Japan Geoscience Union Meeting 2022

Presentation information

[E] Oral

A (Atmospheric and Hydrospheric Sciences ) » A-CG Complex & General

[A-CG34] Climate Variability and Predictability on Subseasonal to Multidecadal Timescales

Wed. May 25, 2022 10:45 AM - 12:15 PM 201A (International Conference Hall, Makuhari Messe)

convener:Yushi Morioka(Japan Agency for Marine-Earth Science and Technology), convener:Hiroyuki Murakami(Geophysical Fluid Dynamics Laboratory/University Corporation for Atmospheric Research), Tomoe Nasuno(Japan Agency for Marine-Earth Science and Technology), convener:Liping Zhang(NOAA GFDL Princeton), Chairperson:Liping Zhang(NOAA GFDL Princeton), Yushi Morioka(Japan Agency for Marine-Earth Science and Technology)


12:00 PM - 12:15 PM

[ACG34-12] Northern midlatitude summer warming pattern tied to Pacific and Atlantic multidecadal variability

★Invited Papers

*Haiyan Teng1 (1.Pacific Northwest National Laboratory)
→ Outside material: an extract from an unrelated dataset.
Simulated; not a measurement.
{"formula": "Sc5Co2PdIn2", "space_group": "P4/mbm", "property": "magnetic ground state among collinear orders", "method": {"name": "r²SCAN", "program": "dft", "known_error": "On metals of V to Ni other than oxides and halides in our tests, it told rightly whether a magnet has a net moment or is an antiferromagnet in 82 of 96, made strong magnets' net moments 14% too large on average, and gave moments to 13 of 22 that have no magnetic order. Its competing phases and elements may have used any of our builds. Put on one zero, their energies agreed within 0.13 meV per atom in nine of ten, but about one magnetic run in fifty ended in another state."}, "notes": ["The moments are spins alone, and a site's is that within a sphere whose radius is about 0.4 of its atom's shortest bond.", "A label such as Sc1 counts that element's sites, in the structure's order.", "r²SCAN puts the magnetic metals Cr, Fe and Co too low in energy beside many of their compounds, so one that has been made can seem unstable, most of all where that element is among its competing phases.", "Plain r²SCAN's moments in the antiferromagnetic metals that we tested were about right where the measured ones are large, but 1 to 2 μB too high where those are about 2 μB or less. Plain r²SCAN also gives moments, small or large, to many metals that have no magnetic order."], "caution": "Some of these results are doubtful; see the notes after them.", "values": {"magnetic_order": "antiferromagnetic", "kind_of_order_is_decided_in_this_method": false, "net_moment_μB_per_formula_unit": 0.0, "site_moments_μB": {"Sc1": [0.11, -0.11], "Sc2": [0.11, -0.11], "Co": [0.75, -0.75]}, "list_of_orders": [{"order": "parallel spins", "energy_meV_per_magnetic_atom": 0}, {"order": "the ground state's order (spins opposed in none of the Co–Co pairs at 4.07 Å and all at 6.00 Å)", "energy_meV_per_magnetic_atom": 1.9}, {"order": "spins opposed in half of the Co–Co pairs at 4.07 Å and half at 6.00 Å", "energy_meV_per_magnetic_atom": 3.0}, {"order": "spins opposed in all of the Co–Co pairs at 4.07 Å and half at 6.00 Å", "energy_meV_per_magnetic_atom": 4.5}]}, "structure": {"cell": {"a": 10.863, "c": 3.247}, "sites": [["Sc", "2c", 0, 0.5, 0.5], ["Sc", "8j", 0.071, 0.2027, 0.5], ["Co", "4g", 0.3676, 0.8676, 0], ["Pd", "2a", 0, 0, 0], ["In", "4g", 0.1738, 0.6738, 0]], "relaxed_in": "r²SCAN", "starting_structure": "a calculated one from the Alexandria database"}, "ground_state": {"method": "r²SCAN", "program": "dft", "energy_above_hull_meV_per_atom": 114}, "notes_on_the_results": {"notes": ["By their coarse meshes of k-points, the list's energies can be several meV off.", "The magnetic order is undecided, since the lowest states are too close to rank with confidence. One of them has a net moment of 0.6 μB per formula unit, and the values are for another. Spins are parallel out to 5.21 Å, and opposed in all of the Co–Co pairs at 6.00 Å and in none at 6.49 Å. The spins form (100) layers 2.5 to 2.9 Å apart, two up and two down.", "This is the lowest state found from 11 collinear starts. The list's distances and energies, per Co, are from rougher runs with fewer k-points, on the structure relaxed from parallel spins. With the full k-points, and relaxed only where that promised a gain, this state lies 0.6 meV per Co below parallel spins. Relaxing this order promised next to no gain, so its structure is the one to which the parallel start relaxed. The list leaves out further states, from +4.7 up."]}}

Keywords:multidecadal variability, Pacific decadal oscillation, atlantic multidecadal variability

Significant surface air temperature warming during summer 1979-2020 is not uniformly distributed in the northern midlatitude over land, but rather confined to several longitudinal sectors including Europe, Central Siberia-Mongolia and both coasts of North America. These hot spots are accompanied by a chain of high-pressure ridges from an anomalous, circumglobal, Rossby wave train in the upper troposphere. From reanalysis data and several Coupled Model Intercomparison Project Phase 6 (CMIP6) baseline experiments, we find that the circulation trend pattern is associated with fluctuations of the Atlantic Multidecadal Variability (AMV) and the Interdecadal Pacific Oscillation (IPO). The phase shift of AMV in the 1990s is particularly noteworthy for accelerating warming averaged over the northern midlatitude land.
The amplitude of the observed trend in both surface air temperature and the upper-level geopotential height generally falls beyond the range of multidecadal trends simulated by the CMIP6 preindustrial control runs, supporting the likelihood that anthropogenic forcing played a critical role in the observed trend. On the other hand, the fidelity of the simulated low-frequency modes of variability and their teleconnections, especially on multidecadal timescales, is difficult to assess because of the relatively short observational records. Our mechanistic modeling results indicate that synoptic eddy-mean flow interaction is a key to the formation of the anomalous wavetrain but how the multidecadal modes can modulate the synoptic eddies through atmosphere-ocean and atmosphere-land interactions remains poorly understood. This gap in our knowledge makes it challenging to quantify the roles of the low-frequency modes and external forcings in causing the observed multidecadal trends.